## Exercise tasks
(1) According to the text on people's treatment of animals, what new scope of animals' role appeared as humankind progressed?
(2) Check each statement against the text on people's treatment of animals, answering yes if it agrees and no if it does not, and quote the deciding words: (a) Once humankind progressed, animals were no longer among the main capitals a person possessed. (b) A section on animal rights was added to legal and regulatory systems. (c) The attitude shown in rock paintings, primitive art, myths and legends can no longer be found anywhere.
(3) List all the needs that, in the text on people's treatment of animals, humans in primeval times made domesticated animals serve.

BEGIN Document text

(…) In primeval times, humans had domesticated certain species of wild animals, making them serve their needs: food supply, clothes, transportation, agriculture, and working in the fields. Such animals were often treated as invaluable assistants, and even a gift (or sometimes an incarnation) of a divine presence; this attitude had found its manifestation in rock paintings, primitive art, myths and legends, and so on. Even today this attitude can be traced in many traditional and husbandry cultures around the world.
However, as humankind progressed in terms of technology, social organization, and adjusting its environment according to its needs, the role of animals changed as well. They still remained one of the main capitals an individual (and a society as a whole) possessed, but yet another scope of their role appeared: entertainment and sports. Dog and bird fights, races, zoos, circuses and trained animals were among the most popular ways of entertainment in the ancient world.
(2 more pages dedicated to the formulation of the problem)
Unlike ancient times, or even a not-so-distant past, modern models of interacting with animals, be it a wild specimen, a domesticated one, or one kept in captivity, assumes a tolerant and genuine treatment. Legal and regulatory systems were supplemented by the section of animal rights; ecology activists all over the world constantly monitor the situation with governments, NGOs, and private individuals keeping these rights. Along with poaching or cruel attitudes, using animals in sports and entertainment could not have been omitted by the attention of animal protectors.

END Document text
BEGIN Record set

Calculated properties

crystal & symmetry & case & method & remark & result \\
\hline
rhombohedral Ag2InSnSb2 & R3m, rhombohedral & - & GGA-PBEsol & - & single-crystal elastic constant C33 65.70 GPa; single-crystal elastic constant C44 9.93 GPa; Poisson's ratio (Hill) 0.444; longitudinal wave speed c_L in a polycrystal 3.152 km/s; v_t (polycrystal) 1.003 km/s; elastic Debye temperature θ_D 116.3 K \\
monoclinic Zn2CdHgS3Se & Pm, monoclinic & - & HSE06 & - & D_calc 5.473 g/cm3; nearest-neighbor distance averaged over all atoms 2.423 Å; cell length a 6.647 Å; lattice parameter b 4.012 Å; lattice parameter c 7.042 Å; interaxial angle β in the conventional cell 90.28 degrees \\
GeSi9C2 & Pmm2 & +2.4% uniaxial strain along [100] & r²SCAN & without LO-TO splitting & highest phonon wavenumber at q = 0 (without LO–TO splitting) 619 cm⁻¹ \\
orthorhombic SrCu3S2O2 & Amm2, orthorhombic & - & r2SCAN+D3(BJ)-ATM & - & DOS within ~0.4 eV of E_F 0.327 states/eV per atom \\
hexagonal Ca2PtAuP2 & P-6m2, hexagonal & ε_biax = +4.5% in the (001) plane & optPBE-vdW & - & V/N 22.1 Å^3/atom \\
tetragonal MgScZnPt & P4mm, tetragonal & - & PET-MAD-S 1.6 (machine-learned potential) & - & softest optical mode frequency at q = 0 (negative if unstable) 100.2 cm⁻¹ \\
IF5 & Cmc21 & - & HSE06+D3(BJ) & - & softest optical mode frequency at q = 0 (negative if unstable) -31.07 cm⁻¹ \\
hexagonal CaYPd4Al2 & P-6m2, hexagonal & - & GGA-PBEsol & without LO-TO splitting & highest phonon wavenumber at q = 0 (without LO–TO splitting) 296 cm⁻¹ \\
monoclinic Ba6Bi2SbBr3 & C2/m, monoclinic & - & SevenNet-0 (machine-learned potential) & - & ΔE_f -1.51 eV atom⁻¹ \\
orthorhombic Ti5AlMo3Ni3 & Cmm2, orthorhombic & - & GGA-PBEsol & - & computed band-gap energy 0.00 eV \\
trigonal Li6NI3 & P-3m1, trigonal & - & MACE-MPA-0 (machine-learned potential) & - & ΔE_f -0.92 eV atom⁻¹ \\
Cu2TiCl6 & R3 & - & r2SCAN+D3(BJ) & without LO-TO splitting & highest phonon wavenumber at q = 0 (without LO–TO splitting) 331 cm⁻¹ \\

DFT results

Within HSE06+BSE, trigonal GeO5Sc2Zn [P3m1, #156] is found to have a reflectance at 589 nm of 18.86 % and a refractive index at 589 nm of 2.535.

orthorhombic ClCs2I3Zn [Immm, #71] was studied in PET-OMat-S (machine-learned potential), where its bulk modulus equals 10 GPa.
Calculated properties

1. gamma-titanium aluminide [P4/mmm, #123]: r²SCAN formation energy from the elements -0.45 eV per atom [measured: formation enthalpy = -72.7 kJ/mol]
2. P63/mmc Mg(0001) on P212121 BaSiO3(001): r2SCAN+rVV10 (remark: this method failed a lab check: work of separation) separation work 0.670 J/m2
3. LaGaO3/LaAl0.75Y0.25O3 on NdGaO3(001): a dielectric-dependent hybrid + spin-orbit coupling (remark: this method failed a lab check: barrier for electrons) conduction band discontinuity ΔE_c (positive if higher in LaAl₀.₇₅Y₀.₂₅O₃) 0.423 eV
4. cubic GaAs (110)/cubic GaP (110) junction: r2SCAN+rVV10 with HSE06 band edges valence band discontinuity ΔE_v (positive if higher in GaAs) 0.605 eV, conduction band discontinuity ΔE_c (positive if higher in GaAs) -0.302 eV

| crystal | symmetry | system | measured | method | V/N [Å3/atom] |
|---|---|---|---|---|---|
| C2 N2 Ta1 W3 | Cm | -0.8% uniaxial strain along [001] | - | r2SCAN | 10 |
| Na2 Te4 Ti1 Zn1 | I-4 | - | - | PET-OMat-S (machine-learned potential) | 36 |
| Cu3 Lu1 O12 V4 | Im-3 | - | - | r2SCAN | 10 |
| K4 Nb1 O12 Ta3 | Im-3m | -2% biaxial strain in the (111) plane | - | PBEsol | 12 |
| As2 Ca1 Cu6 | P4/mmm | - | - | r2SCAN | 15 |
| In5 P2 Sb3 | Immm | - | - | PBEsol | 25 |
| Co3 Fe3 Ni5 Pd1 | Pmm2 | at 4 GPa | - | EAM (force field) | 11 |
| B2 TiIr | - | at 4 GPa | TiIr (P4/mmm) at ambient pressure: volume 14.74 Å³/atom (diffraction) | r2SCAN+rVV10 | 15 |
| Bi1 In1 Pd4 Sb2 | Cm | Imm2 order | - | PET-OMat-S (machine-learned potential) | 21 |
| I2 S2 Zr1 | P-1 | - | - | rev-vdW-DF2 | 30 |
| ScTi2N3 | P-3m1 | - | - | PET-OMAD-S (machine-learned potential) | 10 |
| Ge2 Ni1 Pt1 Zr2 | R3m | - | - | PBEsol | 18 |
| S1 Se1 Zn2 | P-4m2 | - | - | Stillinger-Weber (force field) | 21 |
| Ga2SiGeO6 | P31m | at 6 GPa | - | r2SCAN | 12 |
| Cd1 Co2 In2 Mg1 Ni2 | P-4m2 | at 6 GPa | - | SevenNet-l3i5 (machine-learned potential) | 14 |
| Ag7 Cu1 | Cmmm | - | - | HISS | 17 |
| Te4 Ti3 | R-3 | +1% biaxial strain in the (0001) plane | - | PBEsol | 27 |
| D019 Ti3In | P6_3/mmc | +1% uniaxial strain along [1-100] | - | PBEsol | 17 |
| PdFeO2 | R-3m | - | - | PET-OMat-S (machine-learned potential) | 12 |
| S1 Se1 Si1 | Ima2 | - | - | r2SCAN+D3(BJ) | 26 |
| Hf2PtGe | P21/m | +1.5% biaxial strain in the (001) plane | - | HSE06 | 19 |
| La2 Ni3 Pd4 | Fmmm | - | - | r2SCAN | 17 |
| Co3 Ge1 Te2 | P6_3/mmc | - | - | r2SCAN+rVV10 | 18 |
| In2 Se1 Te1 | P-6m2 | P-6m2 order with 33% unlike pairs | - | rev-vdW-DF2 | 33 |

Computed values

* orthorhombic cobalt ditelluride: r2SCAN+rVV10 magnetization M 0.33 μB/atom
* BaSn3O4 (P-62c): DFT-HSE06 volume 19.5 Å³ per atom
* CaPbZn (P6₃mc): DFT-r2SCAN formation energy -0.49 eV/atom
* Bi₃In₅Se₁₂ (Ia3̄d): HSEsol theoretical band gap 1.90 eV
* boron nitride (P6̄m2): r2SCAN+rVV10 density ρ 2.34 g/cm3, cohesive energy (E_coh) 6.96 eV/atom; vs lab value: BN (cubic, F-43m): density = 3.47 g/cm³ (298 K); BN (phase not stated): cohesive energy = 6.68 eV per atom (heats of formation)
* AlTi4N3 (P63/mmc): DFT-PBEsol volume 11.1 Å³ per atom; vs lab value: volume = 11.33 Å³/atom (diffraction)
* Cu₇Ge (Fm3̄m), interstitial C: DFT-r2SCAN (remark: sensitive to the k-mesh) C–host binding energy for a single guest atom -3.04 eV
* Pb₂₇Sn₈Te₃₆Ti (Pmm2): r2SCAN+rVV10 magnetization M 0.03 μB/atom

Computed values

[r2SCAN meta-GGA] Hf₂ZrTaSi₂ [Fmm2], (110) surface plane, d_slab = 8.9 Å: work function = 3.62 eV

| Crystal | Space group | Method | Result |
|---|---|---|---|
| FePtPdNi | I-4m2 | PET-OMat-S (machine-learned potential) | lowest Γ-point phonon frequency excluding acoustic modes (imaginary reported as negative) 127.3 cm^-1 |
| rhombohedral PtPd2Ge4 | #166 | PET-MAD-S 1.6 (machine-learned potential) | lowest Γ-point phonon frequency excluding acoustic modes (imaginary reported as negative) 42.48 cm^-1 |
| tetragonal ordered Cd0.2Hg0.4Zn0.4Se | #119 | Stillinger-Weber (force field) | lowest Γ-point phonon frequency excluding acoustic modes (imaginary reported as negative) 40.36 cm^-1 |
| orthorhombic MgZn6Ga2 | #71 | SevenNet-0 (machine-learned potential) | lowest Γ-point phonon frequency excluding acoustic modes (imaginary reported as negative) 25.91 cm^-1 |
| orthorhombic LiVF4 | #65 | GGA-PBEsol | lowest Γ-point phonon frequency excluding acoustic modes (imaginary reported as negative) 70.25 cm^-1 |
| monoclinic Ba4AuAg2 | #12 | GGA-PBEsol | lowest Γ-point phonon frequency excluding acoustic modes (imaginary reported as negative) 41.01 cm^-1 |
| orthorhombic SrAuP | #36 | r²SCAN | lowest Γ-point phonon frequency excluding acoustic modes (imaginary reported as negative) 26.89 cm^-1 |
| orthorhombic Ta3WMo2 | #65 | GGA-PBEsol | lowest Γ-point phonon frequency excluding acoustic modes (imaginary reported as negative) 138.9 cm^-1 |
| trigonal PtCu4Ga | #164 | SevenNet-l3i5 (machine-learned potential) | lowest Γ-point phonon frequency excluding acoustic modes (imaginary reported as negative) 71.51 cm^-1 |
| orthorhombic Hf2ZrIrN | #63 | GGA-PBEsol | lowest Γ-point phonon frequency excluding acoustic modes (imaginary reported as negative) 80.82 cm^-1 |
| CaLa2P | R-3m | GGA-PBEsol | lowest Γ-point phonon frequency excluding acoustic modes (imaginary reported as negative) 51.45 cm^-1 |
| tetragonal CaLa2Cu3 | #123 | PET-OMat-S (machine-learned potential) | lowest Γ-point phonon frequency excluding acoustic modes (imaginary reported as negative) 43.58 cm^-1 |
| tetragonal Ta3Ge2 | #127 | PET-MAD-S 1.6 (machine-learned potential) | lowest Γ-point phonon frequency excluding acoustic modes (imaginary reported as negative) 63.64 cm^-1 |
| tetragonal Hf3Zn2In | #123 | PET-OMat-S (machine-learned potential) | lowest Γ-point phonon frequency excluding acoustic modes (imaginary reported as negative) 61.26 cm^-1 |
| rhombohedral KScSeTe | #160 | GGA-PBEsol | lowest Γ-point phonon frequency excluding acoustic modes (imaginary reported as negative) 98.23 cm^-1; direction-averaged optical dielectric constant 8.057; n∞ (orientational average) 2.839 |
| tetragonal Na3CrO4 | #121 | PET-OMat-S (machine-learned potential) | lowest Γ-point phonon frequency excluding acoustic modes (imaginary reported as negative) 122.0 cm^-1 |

END Record set

## Answers for this exercise
(1) Entertainment and sports.

(2)
(a) No: "They still remained one of the main capitals an individual (and a society as a whole) possessed".
(b) Yes: "Legal and regulatory systems were supplemented by the section of animal rights".
(c) No: "Even today this attitude can be traced in many traditional and husbandry cultures around the world".

(3)
- Food supply
- Clothes
- Transportation
- Agriculture
- Working in the fields